Peter Bradley, Editor in Chief -- Logistics Management, 5/1/2001

Economists continue to debate whether or not the nation is in—or about to enter—a recession. Some Federal Reserve officials believe the economy has already turned the corner and will show growth of as much as 3.0 percent this year. Other analysts are more bearish and give varying odds on how long and how deep a recession may be.

For most of us, the debate over the state of the national economy is of academic interest. Individuals are much more likely to judge the state of the economy by the state of their own personal and business economic health. For several years, plentiful jobs, low inflation, and widespread optimism combined to make most people confident about their own prospects and those of the economy at large.

One of the underlying beliefs that has kept most of us confident is that the technological revolution has helped productivity grow at a pace that has allowed prosperity, near full employment, and low inflation all at once. Indeed, measures of labor productivity produced each quarter by the Bureau of Labor Statistics (BLS) indicate that labor productivity improved at a 4.3-percent rate last year for all non-farm businesses and that the rate in manufacturing was an even better 7.1 percent.

But if technology is driving productivity improvement, the cost of that technology has to be accounted for to get a truer measure of real productivity improvement. The BLS does that with something called multifactor productivity trends, which account for capital investment and other factors as well as labor output. There, the trends are not quite so sanguine. By that measure, BLS says, private non-farm business productivity improved by a mere 0.8 percent—and manufacturing by 0.7 percent—in 1999 (the last year for which numbers are available). Robert J. Gordon, a Northwestern University economist who focuses on productivity, has argued that there has been essentially no productivity growth outside of the durable manufacturing sector.

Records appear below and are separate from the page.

Q: What does ML-r2SCAN with HSE06's shift give for amorphous AlSiScOxNy (Al:Si:Sc = 77:20:3, O:N = 35:65) (remark: a learned potential made the glass; this method failed a lab check)?
A: The estimated optical band gap E_g from the Tauc plot is 4.36 eV.

Task: estimate the ML-r2SCAN+U result for PrMg2AlCo2O8 in Cmc21.
Answer: hole effective mass m_h* 6.4 m_e

Task: estimate the ML-r2SCAN result for cubic In2LaSr in #225.
Answer: bulk modulus K 39.9 GPa

Q: What does ML-r2SCAN give for tetragonal Pd2SF2 in #141?
A: The bulk modulus K is 50.6 GPa.

Q: What does ML-r2SCAN with HSE06's shift give for amorphous Ge0.58Ti0.42O2 (remark: a learned potential made the glass; this method failed a lab check)?
A: The estimated optical band gap E_g from the Tauc plot is 4.58 eV.

Task: estimate the ML-DD-RSH-CAM result for a Se vacancy in tetragonal PdSe2 in #142 (remark: further charges may be stable).
Answer: acceptor ionization energy (0/1-) 0.75 eV

Task: estimate the ML-r2SCAN+rVV10 result for triclinic UV2O10Se in #2.
Answer: shear elastic modulus 25.0 GPa

Task: estimate the ML-r2SCAN+D3 result for amorphous As0.19Sb0.19Se0.62 (remark: a learned potential made the glass).
Answer: per-atom formation energy -0.09 eV/atom

Task: estimate the ML-r2SCAN with HSE06's shift result for amorphous Zr0.57Al0.43O1.785 (remark: a learned potential made the glass; this method failed a lab check).
Answer: estimated optical band gap E_g from the Tauc plot 5.31 eV

Task: estimate the ML-r2SCAN result for monoclinic AlBiCa2O6 in #14.
Answer: ε_∞ 4.42

Task: estimate the ML-r2SCAN result for monoclinic Zr4CSe5 in #12.
Answer: estimated E_gap 0.00 eV

Q: What does ML-r2SCAN give for tetragonal Nb2TaO6 in #136?
A: The shear elastic modulus is 104 GPa.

I'll leave that debate to professional economists. But the issue of productivity is a crucial one for logistics and supply chain managers. Much of the effort and investment in both technology and intellectual capital over the past two decades has been aimed at process improvements to shrink cycle times, increase inventory turns and reduce inventory levels, and improve logistics reliability. The gains are undeniable, but should the economy continue to weaken, the abilities of logistics managers to maintain productivity levels when product demand slows but the need for fast, nimble, and reliable service stays high will be severely tested.